As I made my way around to several leaders, I heard of individual students who had special need for a message of assurance to be rooted in their spirit. One had recently experienced the death of a close friend, one had gone through the challenge of parents ending their marriage, and another who had been deeply disappointed by discovering a family member with substance abuse issues. On the one hand, these situations break my heart. As a dad and granddad it disturbs me when adults’ problems effect youth and children. Then again, thanks be to God for adult leaders who offer their time and energy to provide for students to be involved in things like Youth Choir and Youth Project, where strains of phrases like “He cannot be shaken,” and psalms like “I will say of the Lord, ‘He is my strength, my refuge, my fortress.” Thank the Lord for hearing Dennis Allen try to describe being sheltered under the wing of the Most High God. What a sound of the formed community of worshiping students singing in biblical order the revelation of creation, prophets, the Messiah, and the church and to respond resolutely with the refrain, “We will stand as children of the promise; we will fix our eyes on Him, our soul’s reward, ‘til the race is finished and the work is done. We’ll walk by faith and not by sight!”
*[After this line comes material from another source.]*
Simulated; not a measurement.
{"formula": "PbTe", "space_group": "Fm-3m", "property": "surface energy and band edges", "of": {"face": "(2 1 0)", "termination": "PbTe, with PbTe at 1.45 Å beneath it as cut"}, "method": {"name": "r²SCAN+rVV10 on a slab, with HSE06 for the band edges that are marked so", "program": "dft", "known_error": "In our tests on ten faces, ionisation energies were on average 0.4 eV off in HSE06 and 0.8 in r²SCAN, and up to 1.1 and 1.7 too low (MgO), and seven faces' affinities 0.3 and 0.4 eV off on average, and up to 0.9 and 1.2; the surface energy is untested."}, "notes": ["The cut breaks 12.7 Pb–Te (3.25 Å) bonds per nm², for the two new faces together.", "The slab is bare and stoichiometric. A learned potential (PET-OMat) chose its cut and starting positions, from which r²SCAN+rVV10 relaxed it, with its middle held. A reconstruction may have been missed.", "The remaining notes are on the crystal's structure and ground state.", "The ground state's two gaps alone don't show whether spin–orbit coupling has inverted the bands.", "Without spin–orbit coupling, the gap in r²SCAN+rVV10 of a compound of Pb, Bi or Po can be far wider than the real one, as it is in PbTe and Bi₂Te₃.", "With spin–orbit coupling a gap in r²SCAN+rVV10 is usually too narrow, unless the bands are inverted, so it needn't be nearer the real one than the gap without."], "caution": "Some of these results are doubtful; see the notes after them.", "values": {"surface_energy_J_per_m2": 0.44, "ionisation_energy_eV": 4.76, "electron_affinity_eV": 3.75, "ionisation_energy_hse06_eV": 4.83, "electron_affinity_hse06_eV": 3.69, "gap_at_face_eV": 1.02, "tensile_surface_stress_averaged_over_directions_N_per_m": 0.2, "outer_atoms_move_out_from_slab_middle_A": {"Te": 0.01, "Pb": -0.24}}, "measured": ["The measured electron affinity is 4.6 ± 0.3 eV, by photoemission (Spicer and Lapeyre, Physical Review, 1965).", "A measured value depends on the face, and on how clean and flat the surface was.", "Measured on PbTe (cubic, Fm-3m): electron affinity 4.6 eV (298 K).", "Measured on PbTe (Fm-3m): electron affinity 4.7 eV.", "Measured on PbTe (Fm-3m): electron affinity 4.6 eV.", "Measured on PbTe (Fm-3m): ionisation energy 5 eV (sum of gap and electron affinity).", "Measured on PbTe (Fm-3m): ionisation energy 4.9 eV (photoemission threshold)."], "structure": {"cell": {"a": 6.491}, "sites": [["Pb", "4a", 0, 0, 0], ["Te", "4b", 0.5, 0.5, 0.5]], "relaxed_in": "r²SCAN+rVV10", "starting_structure": "a calculated one from the Materials Project", "slab": {"atoms": 30, "thickness_A": 21.8, "surface_cell": {"a": 6.49, "b": 7.95, "gamma": 114.1}}}, "ground_state": {"method": "r²SCAN+rVV10", "program": "dft", "energy_above_hull_meV_per_atom": 0, "magnetic_order": "none"}, "notes_on_the_results": {"notes": ["The final run, on a finer mesh than the relaxation's, leaves forces of up to 0.13 eV/Å, so the moves are rough.", "The values leave out spin–orbit coupling, which takes the crystal's gap from 1.02 to 0.09 eV, and can move both band edges. If it inverts the bands, the real face may have states that cross the gap.", "Another cut of this face gives 0.46 J/m².", "The remaining notes are on the crystal's structure and ground state.", "The crystal's relaxation moved far from the starting structure.", "The crystal's relaxation began in space group Pnma with 8 atoms in the primitive cell, and ended within 0.03 Å of the higher symmetry of space group Fm-3m."]}, "run_times": {"this_property": ["The learned potential PET-OMat, first guess at the structure, which DFT may not use (2 atoms): 11 s on 4 vCPUs (AMD EPYC).", "The learned potential PET-OMat, screening and relaxations of candidate slabs, 3 runs (at most 128 atoms): from 19 s (1 face) to 57 s (8 faces) on 16 vCPUs, summing to 1.9 min.", "r²SCAN+rVV10 relaxation in a fixed cell, 2 runs (16 k-points, cell with vacuum, 4 steps): 13 s (10 atoms) and 19 s (14 atoms) on 4 vCPUs (AMD EPYC).", "r²SCAN+rVV10 relaxation in a fixed cell, 8 runs (cell with vacuum): from 16 s (16 atoms, 12 k-points, 5 steps) to 64 s (60 atoms, 6 k-points, 4 steps) on 16 vCPUs, summing to 4.0 min.", "r²SCAN+rVV10 single point, 12 runs: from 5 s (2 atoms, 200 k-points) to 24 s (22 atoms, 4 k-points, cell with vacuum) on 4 vCPUs (AMD EPYC), summing to 2.8 min.", "r²SCAN+rVV10 single point, 7 runs (cell with vacuum): from 12 s (24 atoms, 15 k-points) to 56 s (60 atoms, 8 k-points) on 16 vCPUs (AMD EPYC), summing to 2.7 min.", "r²SCAN+rVV10 single point with band energies, 5 runs (cell with vacuum): from 10 s (14 atoms, 25 k-points, bands at 17 k-points) to 1.7 min (60 atoms, 8 k-points, bands at 14 k-points) on 16 vCPUs (AMD EPYC), summing to 3.4 min.", "r²SCAN+rVV10 single point with band energies, 2 runs (2 atoms, bands at 1 k-point): 4 s (5×5×5 k-mesh) and 5 s (6×6×6 k-mesh) on 4 vCPUs (AMD EPYC).", "HSE06 single point with band energies (2 atoms, 6×6×6 k-mesh, bands at 1 k-point): 5 s on 16 vCPUs (Intel Xeon).", "HSE06 single point, 4 runs (cell with vacuum): from 30 s (10 atoms, 9 k-points) to 6.3 min (22 atoms, 4 k-points) on 16 vCPUs (AMD EPYC), summing to 13 min.", "HSE06 single point (44 atoms, 2 k-points, cell with vacuum): 9.6 min on 32 vCPUs (AMD EPYC).", "Together these used 12 vCPU-hours.", "These runs were for 5 cuts of its faces together."]}}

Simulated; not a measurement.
{"formula": "Sr2RhGe2", "space_group": "C2/m", "property": "Bader charges", "method": {"name": "r²SCAN, with Bader's analysis of the density", "program": "our DFT code", "known_error": "In our tests on over 100 crystals, our DFT code's and VASP's mean charges of an element differed by 0.01 e in the median, and by about 0.3 e at most, in perchlorates, where our DFT code's match a calculation with all the electrons."}, "notes": ["Sites are numbered by element in the order of the structure's list, and are given only where an element's atoms differ by 0.05 e or more.", "A Bader charge is not an oxidation state: in a salt it's usually smaller, and in an alloy it also counts how the atoms share the space.", "Our own script averages the atoms' charges, and gives any maximum of the density on a bond between two like atoms of a non-metal or metalloid to those atoms.", "Electrons between the atoms, as in an electride, count as an atom's unless the density has a maximum there."], "caution": "The crystal's structure or ground state is in some doubt; see the notes after the results.", "values": {"mean_charges_e": {"Sr": 1.31, "Rh": -0.89, "Ge": -0.87}, "charges_of_unlike_sites_e": {"Ge1": -0.43, "Ge2": -1.31}, "mean_basin_volumes_Å3": {"Sr": 20.6, "Rh": 24.4, "Ge": 29.3}}, "structure": {"cell": {"a": 11.887, "b": 4.443, "c": 10.858, "beta": 120.01}, "sites": [["Sr", "4i", 0.0043, 0, 0.1695], ["Sr", "4i", 0.1814, 0, 0.6043], ["Rh", "4i", 0.2796, 0, 0.1223], ["Ge", "4i", 0.3278, 0, 0.9292], ["Ge", "4i", 0.5012, 0, 0.6255]], "relaxed_in": "r²SCAN", "starting_structure": "a guess, made by putting other elements into a known structure and scaling its cell"}, "ground_state": {"method": "r²SCAN", "program": "our DFT code", "energy_above_hull_meV_per_atom": 71, "magnetic_order": "none"}, "notes_on_the_results": {"notes": ["The remaining notes are on the crystal's structure and ground state.", "The crystal's relaxation moved far from the starting structure."]}, "run_times": {"this_property": ["Our DFT code, r²SCAN single point with Bader charges (10 atoms, 432 k-points): 19 s on 16 vCPUs (AMD EPYC)."]}}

It takes concentrated time and effort to develop and maintain a ministry through music with youth, but I am deeply convinced it is part and parcel of what it means to make disciples, and especially to “raise up a generation of praise.” (Youth Project’s permanent theme and intention) Far too often worship music ministry leaders get caught up striving to have “a great Sunday” to the exclusion of ongoing ministry through music with children and youth. Stringing together a bunch of “great Sundays” may seem like an appropriate strategy for positive ministry, but I believe it can, in fact, be very misleading and certainly shortsighted. I say misleading in that we could easily receive thunderous applause and enthusiastic kudos for cliché songs wrought with weak theology and pseudo spirituality, and still feel that we have had “a great Sunday.” Of course, I am not saying such would be the intention of anyone, but fixing our gaze on weekly experiences for attraction, is likely to lead us toward those things. I say shortsighted because when the applause dies down, the need goes on. It takes a broader view and a longer vision to build music and music-making into the lives of children and teens. Some years the youth choir looks more like an ensemble. Sometimes the only ones who can work it out to go to outside music events like Youth Project are a handful of teens.
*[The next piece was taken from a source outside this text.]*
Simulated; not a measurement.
{"formula": "Sr2LaMn2O7", "space_group": "I4mm", "property": "magnetic ground state among collinear orders", "method": {"name": "r²SCAN+U (U = 1.7 eV on Mn)", "program": "dft", "known_error": "On oxides and halides with a U in our tests, it told rightly whether a magnet has a net moment or is an antiferromagnet in 158 of 184, missed measured ordered moments by 0.3 μB on average, and gave an order to 10 of 11 that really have none. Its competing phases and elements may have used any of our builds. Put on one zero, their energies agreed within 0.13 meV per atom in nine of ten, but about one magnetic run in fifty ended in another state."}, "notes": ["The moments are spins alone, and a site's is that within a sphere whose radius is about 0.4 of its atom's shortest bond.", "A label such as Mn1 counts that element's sites, in the structure's order.", "The polarisation is averaged over about 0.1 eV."], "caution": "Some of these results are doubtful; see the notes after them.", "structure": {"cell": {"a": 3.877, "c": 20.011}, "sites": [["Sr", "2a", 0, 0, 0], ["Sr", "2a", 0, 0, 0.1762], ["La", "2a", 0, 0, 0.3636], ["Mn", "2a", 0, 0, 0.5828], ["Mn", "2a", 0, 0, 0.7755], ["O", "2a", 0, 0, 0.4811], ["O", "2a", 0, 0, 0.6811], ["O", "2a", 0, 0, 0.8759], ["O", "4b", 0, 0.5, 0.0835], ["O", "4b", 0, 0.5, 0.2813]], "relaxed_in": "r²SCAN+U (U = 1.7 eV on Mn)", "starting_structure": "a calculated one from the Materials Project"}, "values": {"magnetic_order": "ferromagnetic", "kind_of_order_is_decided_in_this_method": false, "net_moment_μB_per_formula_unit": 7.0, "magnetisation_T": 0.54, "site_moments_μB": {"Mn1": 3.1, "Mn2": 3.06, "O1": -0.04, "O3": -0.04}, "spin_polarisation_at_fermi_level_percent": 100, "whole_band_gap_of_the_insulating_spin_eV": 2.83, "list_of_orders": [{"order": "parallel spins", "energy_meV_per_magnetic_atom": 0}, {"order": "spins opposed in none of the Mn1–Mn2 pairs at 3.85 Å, none of the Mn1–Mn1 pairs at 3.88 Å, none of the Mn2–Mn2 pairs at 3.88 Å and half of the Mn1–Mn2 pairs at 6.71 Å", "energy_meV_per_magnetic_atom": 1.7}, {"order": "spins opposed in all of the Mn1–Mn2 pairs at 3.85 Å, none of the Mn1–Mn1 pairs at 3.88 Å, none of the Mn2–Mn2 pairs at 3.88 Å and half of the Mn1–Mn2 pairs at 6.71 Å", "energy_meV_per_magnetic_atom": 7.4}, {"order": "spins opposed in all of the Mn1–Mn2 pairs at 3.85 Å, all of the Mn1–Mn1 pairs at 3.88 Å, all of the Mn2–Mn2 pairs at 3.88 Å and 3/4 of the Mn1–Mn2 pairs at 6.71 Å", "energy_meV_per_magnetic_atom": 322}]}, "ground_state": {"method": "r²SCAN+U", "program": "dft", "energy_above_hull_meV_per_atom": 21}, "notes_on_the_results": {"notes": ["By their coarse meshes of k-points, the list's energies can be several meV off.", "The crystal's relaxation began in space group Cm with 24 atoms in the primitive cell, and ended within 0.03 Å of the higher symmetry of space group I4mm.", "The crystal lies 21 meV per atom above another structure of this formula, one from the Materials Project in space group I4/mmm.", "The magnetic order is undecided, since the lowest states are too close to rank with confidence. The values are for one of them. The pairs that O bridges at over 140° are Mn–O–Mn at 3.86 Å (180°) and 3.88 Å (173 to 179°).", "This is the lowest state found from 22 collinear starts. The list's distances and energies, per Mn, are from rougher runs with fewer k-points, on the structure relaxed from parallel spins. The list leaves out further states, from +8.6 up.", "The electrons with a U may settle in several states, and this is the lowest that a search found in this cell.", "It is a half-metal, with its gap in the minority spin.", "The crystal comes out as a metal with its U, which suits insulators: a U favours moments, and an order of charges or orbitals that would open a gap can be missed."]}}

I believe it is worth it, music minister! How I appreciate and affirm the efforts of those who help children and students make music, even at the most elementary level, so that they continue to grow toward ministry and mission using their gifts and talents. What a powerful community is being raised up, guided by loving hands of leaders who see past the big anthem or song of Sunday to weeks and years to come when children and youth become adults and leaders. Let us all sing along with these students with great enthusiasm and full meaning and intention, “We’ll walk by faith and not by sight!”